PDVSA of Venezuela has drastically cut the quantity of oil exported to Cuba in what may signal a possible shift in the Latin American state's energy diplomacy.

According to a Reuters report published on 8 June, PDVSA sent approximately 53,500 barrels of crude per day to Cuba in 2016. This represents a 40 percent drop in crude received by the island in comparison to the first six months of 2015.

Venezuela has partially offset the smaller crude shipments to Cuba by boosting exports of refined products including fuel oil, diesel and liquefied petroleum gas (LPG). Nevertheless, total shipments to Cuba (including crude and products) in the first half of this year have declined by 19.5 percent to 83,130 barrels per day.

Cuba has received oil with preferable conditions from Venezuela as part of the eleven-year-old Petrocaribe alliance of fifteen countries, most of which are located in the Caribbean.

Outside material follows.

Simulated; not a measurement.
{"formula": "Sr2AgMoO6", "space_group": "P2_1/c", "property": "band gap and magnetic moments under pressure", "method": {"name": "r²SCAN, from cells of slightly less and more volume with the shape and atoms relaxed, at 0 K", "program": "dft", "known_error": "In our tests of r²SCAN on nine mostly stiff crystals without moments, the gap's dE/d ln V was on average 1.0 eV from the measured one and its dE/dP 7 meV per GPa, though a soft crystal's error per GPa can be many times that, and those tests say nothing of a magnet's slopes."}, "notes": ["The remaining notes are on the crystal's structure and ground state.", "r²SCAN can choose the wrong magnetic order, or give one to a crystal that really has none."], "caution": "Some of these results are doubtful; see the notes after them.", "values": {"gap_slope_with_pressure_meV_per_GPa": -5.3, "gap_slope_with_log_volume_eV": 0.62, "least_direct_gap_slope_with_log_volume_eV": 0.07, "log_moment_slope_with_log_volume": 0.28, "hydrostatic_bulk_modulus_GPa": 118}, "structure": {"cell": {"a": 5.785, "b": 5.99, "c": 9.704, "beta": 126.38}, "sites": [["Ag", "2a", 0, 0, 0], ["Sr", "4e", 0.2399, 0.0531, 0.749], ["Mo", "2d", 0.5, 0, 0.5], ["O", "4e", 0.1905, 0.1763, 0.4604], ["O", "4e", 0.2792, 0.7359, 0.4515], ["O", "4e", 0.3463, 0.0309, 0.2606]], "relaxed_in": "r²SCAN", "starting_structure": "a calculated one from the Alexandria database"}, "ground_state": {"method": "r²SCAN", "program": "dft", "energy_above_hull_meV_per_atom": 90, "band_gap_eV": 0.22, "magnetic_order": "antiferromagnetic"}, "notes_on_the_results": {"notes": ["With 1% less and more volume (steps of 0.01 in ln V), and the shape and atoms relaxed, in the same magnetic order, the pressure changes by +1.22 and −1.14 GPa, which is a bulk modulus of 118 GPa. Each 1% of volume changes a by 0.33%, b by 0.45% and c by 0.27%, and the angles too.", "The r²SCAN gap changes by −7 meV when squeezed and by +6 meV when stretched, so dE/d ln V is 0.62 eV and dE/dP is −5.3 meV per GPa.", "The least direct gap changes by −1 meV when squeezed and by 0 meV when stretched, so its dE/d ln V is 0.07 eV and its dE/dP is −0.6 meV per GPa.", "The integral of the spin density's size, which is 0.08 μB per atom, changes by −0.29% when squeezed and by +0.27% when stretched, so d ln m/d ln V is 0.28.", "In this method a strain lowers the structure's energy, so it is mechanically unstable, and these results are for it with its symmetry kept.", "A slope of under 1 eV in the volume is within the method's error, so even its sign is unsure.", "The remaining notes are on the crystal's structure and ground state.", "Without a U, the gap in r²SCAN of a compound with moments on an open d shell can be several times too narrow."]}, "run_times": {"this_property": ["r²SCAN relaxation in a fixed cell, 7 runs (40 atoms, 80 k-points, spin-polarised): from 50 s (2 steps) to 2.5 min (4 steps) on 16 vCPUs, summing to 11 min.", "r²SCAN single point with band energies, 3 runs (40 atoms, 80 k-points, bands at 97 k-points, spin-polarised): 98 s to 1.9 min each on 16 vCPUs, summing to 5.2 min.", "Together these used 4.3 vCPU-hours."]}}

Some 4 percent of Venezuelan oil exports are sent to Cuba and the country has largely been spared of the aftermath from PDVSA's growing cash flow problems, which already undermined oil supplies to countries in the region, including Petrocaribe members Jamaica and the Dominican Republic.

The Venezuelan oil industry has been hampered by several factors such as the low price of crude, strong reliance on a weakened power grid system and a lengthy drought. Despite a decline in production, Venezuelan President Nicolas Maduro on 22 May reaffirmed his country's commitment to Petrocaribe.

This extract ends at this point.